EXERCISES TO COMPLETE:
a - Using the post on Gevent spawn and Django database connections, answer these short questions.
(i) What did the author start seeing in the logs?
(ii) Which two kinds of connection does the decorator pass inside the new greenlet?
(iii) Which two arguments are given to get_filtered_options in the final call?
b - In one to three sentences, explain why, according to the post on Gevent spawn and Django database connections, Django creates a new connection when gevent spawn is used.

EXTRACT TO READ:
<<<<
How to use Gevent spawn in view function and use same single db connection

Hi, I’ve came up with a solution, that works for me, IDK if it’s ok to use one, but works for me so far.
So I have multiple queries and wanted to “parallelize” them using gevent spawn.
But I started seeing in logs multiple new db connections are created.
Django uses thread local variable for storing db connection, and gevent spawn makes new thread local for each greenlet, so Django thinks it’s running in new thread and creates new connection.
So I made a little decorator, that passes db, cache connection inside of new greenlet.
I can pass them safely because connection of psycopg is thread-safe. But I have to create new instance of db_wrapper for each greenlet db_wrapper = db.__class__(db.settings_dict, alias=db.alias), because db_wrapper can’t be used on another thread
It looks like a hack, but may be useful as a starting point for your own tests & experiments.

So now I can wrap func with the decorator

get_filtered_options = gevent_django_db(view.get_filtered_options)

then call them like this

available_brands = get_filtered_options("brands", "brand_id")
>>>>
RAW DATA:
<<<<
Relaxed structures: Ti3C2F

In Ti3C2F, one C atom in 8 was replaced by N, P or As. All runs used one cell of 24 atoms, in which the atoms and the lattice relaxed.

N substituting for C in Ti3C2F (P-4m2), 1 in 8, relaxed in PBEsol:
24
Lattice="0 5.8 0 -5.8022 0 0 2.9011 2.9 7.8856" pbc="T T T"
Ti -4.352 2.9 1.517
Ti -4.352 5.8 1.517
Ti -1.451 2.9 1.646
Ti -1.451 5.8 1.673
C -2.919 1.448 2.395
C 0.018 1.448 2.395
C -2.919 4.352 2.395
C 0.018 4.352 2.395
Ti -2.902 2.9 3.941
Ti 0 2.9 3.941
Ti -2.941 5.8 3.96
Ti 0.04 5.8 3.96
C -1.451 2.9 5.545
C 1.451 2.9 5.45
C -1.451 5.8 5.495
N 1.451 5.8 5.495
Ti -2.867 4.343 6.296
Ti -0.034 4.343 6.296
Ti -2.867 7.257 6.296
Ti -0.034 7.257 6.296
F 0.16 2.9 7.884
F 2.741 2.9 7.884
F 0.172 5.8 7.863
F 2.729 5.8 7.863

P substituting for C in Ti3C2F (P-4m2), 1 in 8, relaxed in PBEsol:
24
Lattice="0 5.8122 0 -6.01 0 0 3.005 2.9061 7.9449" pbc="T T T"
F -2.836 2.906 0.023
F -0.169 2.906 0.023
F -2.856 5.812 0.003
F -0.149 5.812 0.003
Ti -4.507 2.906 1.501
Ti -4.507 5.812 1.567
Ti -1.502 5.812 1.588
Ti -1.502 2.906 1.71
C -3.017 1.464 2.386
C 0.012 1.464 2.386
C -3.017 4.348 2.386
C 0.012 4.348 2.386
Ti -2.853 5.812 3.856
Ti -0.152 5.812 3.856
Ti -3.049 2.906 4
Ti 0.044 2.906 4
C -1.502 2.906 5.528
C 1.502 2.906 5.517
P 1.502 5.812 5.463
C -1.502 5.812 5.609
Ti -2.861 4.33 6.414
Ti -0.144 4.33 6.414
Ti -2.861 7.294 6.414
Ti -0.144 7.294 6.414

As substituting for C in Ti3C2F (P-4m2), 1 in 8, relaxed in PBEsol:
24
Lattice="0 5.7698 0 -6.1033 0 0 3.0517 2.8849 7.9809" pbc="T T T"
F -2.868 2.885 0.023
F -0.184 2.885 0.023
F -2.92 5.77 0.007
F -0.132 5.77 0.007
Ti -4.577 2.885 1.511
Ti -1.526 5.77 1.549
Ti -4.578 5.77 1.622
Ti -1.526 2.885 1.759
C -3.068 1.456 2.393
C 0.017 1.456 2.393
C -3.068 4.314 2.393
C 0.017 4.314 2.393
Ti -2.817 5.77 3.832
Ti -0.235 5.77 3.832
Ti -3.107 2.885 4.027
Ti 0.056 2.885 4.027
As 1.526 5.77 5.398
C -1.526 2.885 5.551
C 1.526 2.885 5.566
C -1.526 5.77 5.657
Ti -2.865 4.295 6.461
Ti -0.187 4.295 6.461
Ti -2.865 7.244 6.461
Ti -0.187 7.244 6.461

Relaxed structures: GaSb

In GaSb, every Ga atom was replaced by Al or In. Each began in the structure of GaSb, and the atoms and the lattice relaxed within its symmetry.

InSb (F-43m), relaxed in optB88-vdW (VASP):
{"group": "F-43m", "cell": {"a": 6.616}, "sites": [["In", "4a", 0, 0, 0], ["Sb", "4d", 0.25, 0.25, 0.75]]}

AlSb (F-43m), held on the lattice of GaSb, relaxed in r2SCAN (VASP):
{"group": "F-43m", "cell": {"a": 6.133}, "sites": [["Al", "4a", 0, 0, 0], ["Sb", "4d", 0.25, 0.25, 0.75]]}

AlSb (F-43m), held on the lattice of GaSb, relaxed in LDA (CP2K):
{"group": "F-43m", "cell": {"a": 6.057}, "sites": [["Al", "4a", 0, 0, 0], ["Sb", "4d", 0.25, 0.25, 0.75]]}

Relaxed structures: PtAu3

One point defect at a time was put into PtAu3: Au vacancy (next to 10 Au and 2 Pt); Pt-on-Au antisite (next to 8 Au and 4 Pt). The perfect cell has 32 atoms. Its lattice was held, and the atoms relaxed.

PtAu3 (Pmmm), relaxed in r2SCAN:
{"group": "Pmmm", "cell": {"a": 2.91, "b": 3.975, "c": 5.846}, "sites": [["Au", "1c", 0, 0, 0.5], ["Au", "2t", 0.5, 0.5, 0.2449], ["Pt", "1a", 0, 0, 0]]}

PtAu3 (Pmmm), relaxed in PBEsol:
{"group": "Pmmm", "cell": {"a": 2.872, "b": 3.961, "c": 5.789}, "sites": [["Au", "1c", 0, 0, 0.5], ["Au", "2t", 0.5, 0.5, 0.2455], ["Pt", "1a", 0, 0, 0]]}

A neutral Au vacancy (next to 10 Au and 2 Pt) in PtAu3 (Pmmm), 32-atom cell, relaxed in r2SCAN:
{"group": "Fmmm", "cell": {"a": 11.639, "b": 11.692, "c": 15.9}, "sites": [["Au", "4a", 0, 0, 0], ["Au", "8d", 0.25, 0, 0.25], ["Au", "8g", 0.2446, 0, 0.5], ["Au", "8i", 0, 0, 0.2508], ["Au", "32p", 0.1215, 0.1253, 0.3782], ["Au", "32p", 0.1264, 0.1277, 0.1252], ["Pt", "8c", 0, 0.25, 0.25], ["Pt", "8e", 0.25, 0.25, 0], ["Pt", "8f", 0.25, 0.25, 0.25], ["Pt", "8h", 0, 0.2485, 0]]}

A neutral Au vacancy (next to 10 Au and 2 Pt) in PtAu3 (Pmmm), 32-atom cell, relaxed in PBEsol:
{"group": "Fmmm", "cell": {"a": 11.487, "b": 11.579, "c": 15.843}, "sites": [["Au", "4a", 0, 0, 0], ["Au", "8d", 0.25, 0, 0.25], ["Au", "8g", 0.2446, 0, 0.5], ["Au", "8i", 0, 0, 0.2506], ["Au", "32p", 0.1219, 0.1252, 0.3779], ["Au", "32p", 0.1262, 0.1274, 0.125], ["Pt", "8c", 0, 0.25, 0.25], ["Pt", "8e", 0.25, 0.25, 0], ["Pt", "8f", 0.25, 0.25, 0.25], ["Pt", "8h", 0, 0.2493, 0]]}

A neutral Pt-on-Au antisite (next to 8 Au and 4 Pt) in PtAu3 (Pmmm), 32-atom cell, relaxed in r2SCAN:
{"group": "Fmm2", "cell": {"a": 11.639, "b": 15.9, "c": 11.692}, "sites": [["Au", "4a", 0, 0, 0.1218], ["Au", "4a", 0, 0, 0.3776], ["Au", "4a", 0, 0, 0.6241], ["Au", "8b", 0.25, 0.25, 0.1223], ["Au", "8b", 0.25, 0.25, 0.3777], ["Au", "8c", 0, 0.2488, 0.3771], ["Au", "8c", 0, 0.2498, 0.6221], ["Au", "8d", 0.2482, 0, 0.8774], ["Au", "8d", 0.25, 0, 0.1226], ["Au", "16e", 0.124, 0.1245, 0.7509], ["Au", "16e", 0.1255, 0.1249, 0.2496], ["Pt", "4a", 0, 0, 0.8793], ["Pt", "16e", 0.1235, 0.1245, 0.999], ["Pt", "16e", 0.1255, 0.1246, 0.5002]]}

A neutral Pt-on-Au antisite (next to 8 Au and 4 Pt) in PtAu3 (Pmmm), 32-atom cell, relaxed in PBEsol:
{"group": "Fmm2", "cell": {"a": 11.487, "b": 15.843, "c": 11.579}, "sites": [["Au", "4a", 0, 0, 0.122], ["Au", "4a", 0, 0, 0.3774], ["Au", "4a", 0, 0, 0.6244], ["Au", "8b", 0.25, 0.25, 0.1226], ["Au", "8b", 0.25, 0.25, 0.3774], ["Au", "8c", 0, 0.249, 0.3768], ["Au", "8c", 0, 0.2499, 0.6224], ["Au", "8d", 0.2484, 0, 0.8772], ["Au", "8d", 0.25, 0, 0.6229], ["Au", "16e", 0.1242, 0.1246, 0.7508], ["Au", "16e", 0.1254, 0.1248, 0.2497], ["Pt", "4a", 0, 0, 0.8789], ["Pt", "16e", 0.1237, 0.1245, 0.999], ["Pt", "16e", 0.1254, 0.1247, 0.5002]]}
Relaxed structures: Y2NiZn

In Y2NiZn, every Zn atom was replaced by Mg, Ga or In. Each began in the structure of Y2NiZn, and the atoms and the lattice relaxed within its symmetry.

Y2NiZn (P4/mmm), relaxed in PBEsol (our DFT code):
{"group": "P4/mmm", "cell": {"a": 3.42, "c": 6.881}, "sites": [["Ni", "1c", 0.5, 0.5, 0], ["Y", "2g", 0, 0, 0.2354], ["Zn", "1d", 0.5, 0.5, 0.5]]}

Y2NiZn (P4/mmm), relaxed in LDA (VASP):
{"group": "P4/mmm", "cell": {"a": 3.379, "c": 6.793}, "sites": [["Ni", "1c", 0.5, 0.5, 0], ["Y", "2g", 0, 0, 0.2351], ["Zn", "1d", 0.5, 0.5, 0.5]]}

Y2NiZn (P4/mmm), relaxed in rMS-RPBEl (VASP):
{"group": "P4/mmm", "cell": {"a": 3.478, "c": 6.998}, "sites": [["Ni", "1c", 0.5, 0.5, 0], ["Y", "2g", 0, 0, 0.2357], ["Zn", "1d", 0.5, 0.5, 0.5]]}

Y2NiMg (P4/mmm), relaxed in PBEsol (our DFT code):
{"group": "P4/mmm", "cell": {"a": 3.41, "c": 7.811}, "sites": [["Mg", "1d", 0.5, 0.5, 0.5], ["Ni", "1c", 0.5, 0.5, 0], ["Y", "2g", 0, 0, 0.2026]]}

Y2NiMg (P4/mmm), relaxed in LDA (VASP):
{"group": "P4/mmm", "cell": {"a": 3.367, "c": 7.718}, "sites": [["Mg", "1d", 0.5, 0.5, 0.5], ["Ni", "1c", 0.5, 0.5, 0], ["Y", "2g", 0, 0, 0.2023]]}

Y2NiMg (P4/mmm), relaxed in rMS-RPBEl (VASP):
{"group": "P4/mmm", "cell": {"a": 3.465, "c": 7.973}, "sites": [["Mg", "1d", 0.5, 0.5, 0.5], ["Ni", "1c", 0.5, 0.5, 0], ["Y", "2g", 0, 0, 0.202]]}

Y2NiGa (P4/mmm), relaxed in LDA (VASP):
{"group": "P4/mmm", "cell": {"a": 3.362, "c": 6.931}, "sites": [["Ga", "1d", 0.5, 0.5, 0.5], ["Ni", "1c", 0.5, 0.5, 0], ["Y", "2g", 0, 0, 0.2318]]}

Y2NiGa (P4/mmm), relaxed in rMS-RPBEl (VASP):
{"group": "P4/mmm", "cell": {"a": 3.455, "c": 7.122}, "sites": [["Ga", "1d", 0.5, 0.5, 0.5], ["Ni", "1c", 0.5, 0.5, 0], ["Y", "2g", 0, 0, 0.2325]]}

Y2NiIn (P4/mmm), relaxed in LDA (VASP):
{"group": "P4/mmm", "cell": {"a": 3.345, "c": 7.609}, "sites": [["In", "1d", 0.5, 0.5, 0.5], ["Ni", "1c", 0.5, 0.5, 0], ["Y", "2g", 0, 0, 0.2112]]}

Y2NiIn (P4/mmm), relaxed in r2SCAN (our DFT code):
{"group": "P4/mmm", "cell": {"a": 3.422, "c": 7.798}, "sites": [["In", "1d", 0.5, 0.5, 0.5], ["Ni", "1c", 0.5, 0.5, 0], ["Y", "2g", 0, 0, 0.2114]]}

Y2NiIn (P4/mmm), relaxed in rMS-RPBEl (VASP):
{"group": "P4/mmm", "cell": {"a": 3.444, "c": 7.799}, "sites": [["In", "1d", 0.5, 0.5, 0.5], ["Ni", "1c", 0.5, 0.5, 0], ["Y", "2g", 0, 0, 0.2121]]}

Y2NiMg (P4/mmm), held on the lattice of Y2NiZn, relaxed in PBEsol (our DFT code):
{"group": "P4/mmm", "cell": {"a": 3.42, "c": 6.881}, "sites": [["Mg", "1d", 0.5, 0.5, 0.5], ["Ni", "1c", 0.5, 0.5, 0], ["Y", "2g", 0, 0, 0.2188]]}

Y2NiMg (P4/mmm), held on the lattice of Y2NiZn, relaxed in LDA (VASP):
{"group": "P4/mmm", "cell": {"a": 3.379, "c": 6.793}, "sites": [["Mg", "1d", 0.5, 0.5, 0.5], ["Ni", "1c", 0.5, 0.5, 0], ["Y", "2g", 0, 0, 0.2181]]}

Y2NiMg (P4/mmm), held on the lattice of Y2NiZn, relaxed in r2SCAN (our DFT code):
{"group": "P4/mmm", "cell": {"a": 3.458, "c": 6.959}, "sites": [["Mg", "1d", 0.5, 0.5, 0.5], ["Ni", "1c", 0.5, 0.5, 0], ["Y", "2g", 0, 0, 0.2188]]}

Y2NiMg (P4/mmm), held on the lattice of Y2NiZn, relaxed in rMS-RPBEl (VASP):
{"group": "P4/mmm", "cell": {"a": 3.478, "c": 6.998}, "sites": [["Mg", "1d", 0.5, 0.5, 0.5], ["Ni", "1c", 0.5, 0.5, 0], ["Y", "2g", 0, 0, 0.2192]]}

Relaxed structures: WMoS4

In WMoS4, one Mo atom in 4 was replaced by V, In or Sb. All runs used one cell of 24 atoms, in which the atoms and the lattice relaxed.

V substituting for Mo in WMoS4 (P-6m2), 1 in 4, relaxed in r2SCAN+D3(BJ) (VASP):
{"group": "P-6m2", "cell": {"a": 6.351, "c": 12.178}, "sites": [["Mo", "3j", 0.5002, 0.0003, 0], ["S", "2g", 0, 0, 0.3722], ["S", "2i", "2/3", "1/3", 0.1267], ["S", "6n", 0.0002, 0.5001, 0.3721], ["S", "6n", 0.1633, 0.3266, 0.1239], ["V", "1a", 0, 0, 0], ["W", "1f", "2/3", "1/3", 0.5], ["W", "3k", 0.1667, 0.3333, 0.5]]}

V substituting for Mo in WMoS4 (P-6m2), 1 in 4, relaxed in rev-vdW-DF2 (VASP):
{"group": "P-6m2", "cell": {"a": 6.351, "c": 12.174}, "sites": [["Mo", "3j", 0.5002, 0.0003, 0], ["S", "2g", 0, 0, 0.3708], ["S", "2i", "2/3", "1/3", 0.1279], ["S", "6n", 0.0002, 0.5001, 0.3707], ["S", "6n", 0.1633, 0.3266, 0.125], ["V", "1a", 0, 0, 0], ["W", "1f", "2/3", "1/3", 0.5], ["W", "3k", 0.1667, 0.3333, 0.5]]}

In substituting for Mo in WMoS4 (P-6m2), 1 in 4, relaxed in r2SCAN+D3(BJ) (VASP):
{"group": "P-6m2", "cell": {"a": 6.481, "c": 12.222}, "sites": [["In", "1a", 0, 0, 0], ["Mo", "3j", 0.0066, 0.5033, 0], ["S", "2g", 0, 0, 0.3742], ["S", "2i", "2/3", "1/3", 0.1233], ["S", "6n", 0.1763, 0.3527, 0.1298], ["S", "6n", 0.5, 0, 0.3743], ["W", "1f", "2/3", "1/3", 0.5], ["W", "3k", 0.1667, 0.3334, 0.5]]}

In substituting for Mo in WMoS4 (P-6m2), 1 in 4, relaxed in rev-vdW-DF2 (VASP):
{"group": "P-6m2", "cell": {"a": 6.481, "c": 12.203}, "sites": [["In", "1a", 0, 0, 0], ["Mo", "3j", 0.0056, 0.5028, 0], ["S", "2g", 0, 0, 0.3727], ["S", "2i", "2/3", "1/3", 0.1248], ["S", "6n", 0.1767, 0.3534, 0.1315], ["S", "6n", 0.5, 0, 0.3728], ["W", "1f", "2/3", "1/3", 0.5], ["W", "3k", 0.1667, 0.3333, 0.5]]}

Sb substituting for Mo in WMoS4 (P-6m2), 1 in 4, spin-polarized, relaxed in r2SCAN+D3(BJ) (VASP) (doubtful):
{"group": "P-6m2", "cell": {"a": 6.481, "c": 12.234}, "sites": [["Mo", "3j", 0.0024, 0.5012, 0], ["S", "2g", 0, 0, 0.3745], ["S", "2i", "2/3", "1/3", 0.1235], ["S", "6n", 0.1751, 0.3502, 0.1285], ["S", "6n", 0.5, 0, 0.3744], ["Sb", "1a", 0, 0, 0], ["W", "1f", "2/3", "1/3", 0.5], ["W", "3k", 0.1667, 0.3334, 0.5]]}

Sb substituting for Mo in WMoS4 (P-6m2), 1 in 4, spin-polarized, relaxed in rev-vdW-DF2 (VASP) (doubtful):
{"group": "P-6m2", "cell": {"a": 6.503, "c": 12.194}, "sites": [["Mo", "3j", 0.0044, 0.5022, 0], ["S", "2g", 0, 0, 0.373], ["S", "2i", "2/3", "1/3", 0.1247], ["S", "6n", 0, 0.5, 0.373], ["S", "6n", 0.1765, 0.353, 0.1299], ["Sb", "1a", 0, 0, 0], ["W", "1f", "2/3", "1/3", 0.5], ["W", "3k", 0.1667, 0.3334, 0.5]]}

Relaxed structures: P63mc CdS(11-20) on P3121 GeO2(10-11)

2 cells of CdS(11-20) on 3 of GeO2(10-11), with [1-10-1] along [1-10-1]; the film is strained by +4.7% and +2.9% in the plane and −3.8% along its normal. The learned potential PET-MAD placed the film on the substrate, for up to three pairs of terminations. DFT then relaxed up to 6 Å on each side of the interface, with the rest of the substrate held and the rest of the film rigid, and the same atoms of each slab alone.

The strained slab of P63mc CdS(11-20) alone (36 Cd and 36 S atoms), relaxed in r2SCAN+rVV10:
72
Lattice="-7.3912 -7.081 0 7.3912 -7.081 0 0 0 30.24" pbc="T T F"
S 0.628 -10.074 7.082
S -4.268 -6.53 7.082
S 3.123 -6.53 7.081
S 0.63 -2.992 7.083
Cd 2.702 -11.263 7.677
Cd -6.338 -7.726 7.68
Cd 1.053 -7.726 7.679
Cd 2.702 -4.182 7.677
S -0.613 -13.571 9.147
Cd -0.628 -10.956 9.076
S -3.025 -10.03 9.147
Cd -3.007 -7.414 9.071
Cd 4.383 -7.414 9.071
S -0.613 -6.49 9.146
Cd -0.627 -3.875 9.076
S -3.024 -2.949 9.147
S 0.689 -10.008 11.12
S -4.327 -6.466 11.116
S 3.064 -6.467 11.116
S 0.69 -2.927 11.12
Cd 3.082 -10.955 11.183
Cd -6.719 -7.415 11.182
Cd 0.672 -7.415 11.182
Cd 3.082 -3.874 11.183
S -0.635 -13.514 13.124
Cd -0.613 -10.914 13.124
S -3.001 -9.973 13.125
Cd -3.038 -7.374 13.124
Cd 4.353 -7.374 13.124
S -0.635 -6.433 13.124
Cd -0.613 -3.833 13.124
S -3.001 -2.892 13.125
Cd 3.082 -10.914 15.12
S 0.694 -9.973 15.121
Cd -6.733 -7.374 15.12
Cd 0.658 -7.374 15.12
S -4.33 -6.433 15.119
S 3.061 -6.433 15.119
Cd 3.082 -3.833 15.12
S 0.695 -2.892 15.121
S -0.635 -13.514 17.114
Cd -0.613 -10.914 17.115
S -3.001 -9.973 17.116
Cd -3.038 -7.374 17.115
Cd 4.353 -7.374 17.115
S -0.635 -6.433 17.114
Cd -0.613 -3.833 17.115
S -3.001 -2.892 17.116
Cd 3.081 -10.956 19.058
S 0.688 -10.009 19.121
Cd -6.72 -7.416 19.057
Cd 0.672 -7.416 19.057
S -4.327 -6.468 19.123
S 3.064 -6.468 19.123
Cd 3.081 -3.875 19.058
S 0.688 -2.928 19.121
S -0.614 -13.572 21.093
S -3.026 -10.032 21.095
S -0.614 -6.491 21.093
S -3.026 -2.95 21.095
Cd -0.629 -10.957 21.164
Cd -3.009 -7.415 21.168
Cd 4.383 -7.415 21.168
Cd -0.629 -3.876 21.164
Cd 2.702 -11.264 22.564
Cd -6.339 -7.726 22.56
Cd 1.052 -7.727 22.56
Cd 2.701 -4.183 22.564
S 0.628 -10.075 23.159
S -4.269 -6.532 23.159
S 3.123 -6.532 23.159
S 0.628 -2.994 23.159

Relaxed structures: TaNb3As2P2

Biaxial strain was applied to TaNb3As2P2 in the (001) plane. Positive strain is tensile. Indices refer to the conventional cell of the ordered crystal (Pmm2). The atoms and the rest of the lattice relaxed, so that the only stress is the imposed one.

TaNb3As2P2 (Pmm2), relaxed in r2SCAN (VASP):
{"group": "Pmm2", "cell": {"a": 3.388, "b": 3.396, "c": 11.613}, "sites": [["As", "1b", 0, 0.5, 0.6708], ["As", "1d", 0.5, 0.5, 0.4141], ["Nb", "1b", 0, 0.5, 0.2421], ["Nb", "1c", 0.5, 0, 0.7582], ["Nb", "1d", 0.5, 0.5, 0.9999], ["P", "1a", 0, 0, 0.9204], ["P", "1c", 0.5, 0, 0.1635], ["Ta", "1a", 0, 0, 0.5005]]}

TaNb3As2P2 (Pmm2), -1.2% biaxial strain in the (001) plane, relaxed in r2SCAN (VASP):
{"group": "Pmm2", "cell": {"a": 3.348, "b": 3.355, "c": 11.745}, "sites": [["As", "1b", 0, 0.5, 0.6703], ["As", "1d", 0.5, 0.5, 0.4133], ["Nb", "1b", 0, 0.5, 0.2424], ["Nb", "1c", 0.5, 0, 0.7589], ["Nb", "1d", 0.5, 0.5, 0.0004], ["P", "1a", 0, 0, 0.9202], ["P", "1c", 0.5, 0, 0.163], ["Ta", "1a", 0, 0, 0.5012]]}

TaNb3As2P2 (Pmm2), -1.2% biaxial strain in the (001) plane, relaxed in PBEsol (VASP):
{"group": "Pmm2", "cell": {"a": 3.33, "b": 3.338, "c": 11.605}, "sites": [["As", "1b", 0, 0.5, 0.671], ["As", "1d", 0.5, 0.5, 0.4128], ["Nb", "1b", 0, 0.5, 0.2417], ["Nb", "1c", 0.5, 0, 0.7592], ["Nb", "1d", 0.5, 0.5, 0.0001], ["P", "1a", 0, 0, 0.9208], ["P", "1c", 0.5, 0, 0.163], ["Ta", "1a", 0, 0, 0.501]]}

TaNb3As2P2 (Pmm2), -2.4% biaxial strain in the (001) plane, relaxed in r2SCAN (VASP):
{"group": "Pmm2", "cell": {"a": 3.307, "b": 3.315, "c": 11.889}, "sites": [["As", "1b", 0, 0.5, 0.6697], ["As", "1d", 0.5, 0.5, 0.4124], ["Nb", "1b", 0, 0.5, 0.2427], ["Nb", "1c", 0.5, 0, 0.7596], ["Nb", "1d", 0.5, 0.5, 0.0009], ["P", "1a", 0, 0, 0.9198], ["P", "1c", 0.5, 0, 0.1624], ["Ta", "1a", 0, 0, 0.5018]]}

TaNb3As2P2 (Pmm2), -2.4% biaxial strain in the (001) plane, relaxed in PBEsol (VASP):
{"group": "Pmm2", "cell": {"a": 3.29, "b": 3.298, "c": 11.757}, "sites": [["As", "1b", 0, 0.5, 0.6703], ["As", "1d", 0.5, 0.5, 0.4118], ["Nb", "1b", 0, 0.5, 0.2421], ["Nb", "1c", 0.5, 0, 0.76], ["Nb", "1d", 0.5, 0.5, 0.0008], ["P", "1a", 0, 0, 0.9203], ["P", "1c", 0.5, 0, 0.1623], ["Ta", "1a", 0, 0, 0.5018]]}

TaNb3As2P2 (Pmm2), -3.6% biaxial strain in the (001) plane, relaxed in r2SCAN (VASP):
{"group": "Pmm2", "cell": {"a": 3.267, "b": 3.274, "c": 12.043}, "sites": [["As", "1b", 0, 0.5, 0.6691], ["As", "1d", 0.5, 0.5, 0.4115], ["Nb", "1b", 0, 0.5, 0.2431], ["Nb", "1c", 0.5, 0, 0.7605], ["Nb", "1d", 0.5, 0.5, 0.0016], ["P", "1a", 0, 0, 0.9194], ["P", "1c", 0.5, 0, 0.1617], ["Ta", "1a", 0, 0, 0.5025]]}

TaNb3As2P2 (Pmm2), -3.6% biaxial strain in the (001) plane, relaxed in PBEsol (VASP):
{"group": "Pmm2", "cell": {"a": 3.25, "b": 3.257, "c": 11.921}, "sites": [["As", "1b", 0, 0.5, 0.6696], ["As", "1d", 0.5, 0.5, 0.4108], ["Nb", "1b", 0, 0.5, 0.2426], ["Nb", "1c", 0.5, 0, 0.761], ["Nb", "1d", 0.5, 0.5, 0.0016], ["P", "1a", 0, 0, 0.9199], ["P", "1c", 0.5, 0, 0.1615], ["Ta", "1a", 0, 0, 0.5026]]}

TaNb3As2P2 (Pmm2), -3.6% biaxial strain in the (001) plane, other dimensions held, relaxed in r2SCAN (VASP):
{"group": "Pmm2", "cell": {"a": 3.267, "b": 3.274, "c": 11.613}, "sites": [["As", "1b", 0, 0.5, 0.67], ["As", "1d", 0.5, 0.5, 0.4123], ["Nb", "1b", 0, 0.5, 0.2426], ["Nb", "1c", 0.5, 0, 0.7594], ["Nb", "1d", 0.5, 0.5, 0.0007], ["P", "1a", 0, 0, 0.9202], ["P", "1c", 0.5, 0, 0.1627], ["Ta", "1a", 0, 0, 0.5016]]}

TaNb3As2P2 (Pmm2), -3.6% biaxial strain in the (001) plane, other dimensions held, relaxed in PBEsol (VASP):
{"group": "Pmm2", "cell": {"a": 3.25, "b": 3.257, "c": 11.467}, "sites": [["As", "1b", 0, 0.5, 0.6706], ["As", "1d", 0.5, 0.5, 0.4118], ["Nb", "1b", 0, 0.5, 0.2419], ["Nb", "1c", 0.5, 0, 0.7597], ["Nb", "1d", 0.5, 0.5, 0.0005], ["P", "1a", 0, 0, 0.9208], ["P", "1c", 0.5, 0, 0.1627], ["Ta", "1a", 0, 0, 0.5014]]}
>>>>
ANSWERS BY ITEM:
a -
(i) Multiple new db connections being created.
(ii) The db connection and the cache connection.
(iii) "brands" and "brand_id".

b - Django stores the db connection in a thread local variable, and gevent spawn makes a new thread local for each greenlet. Django therefore thinks it is running in a new thread and creates a new connection.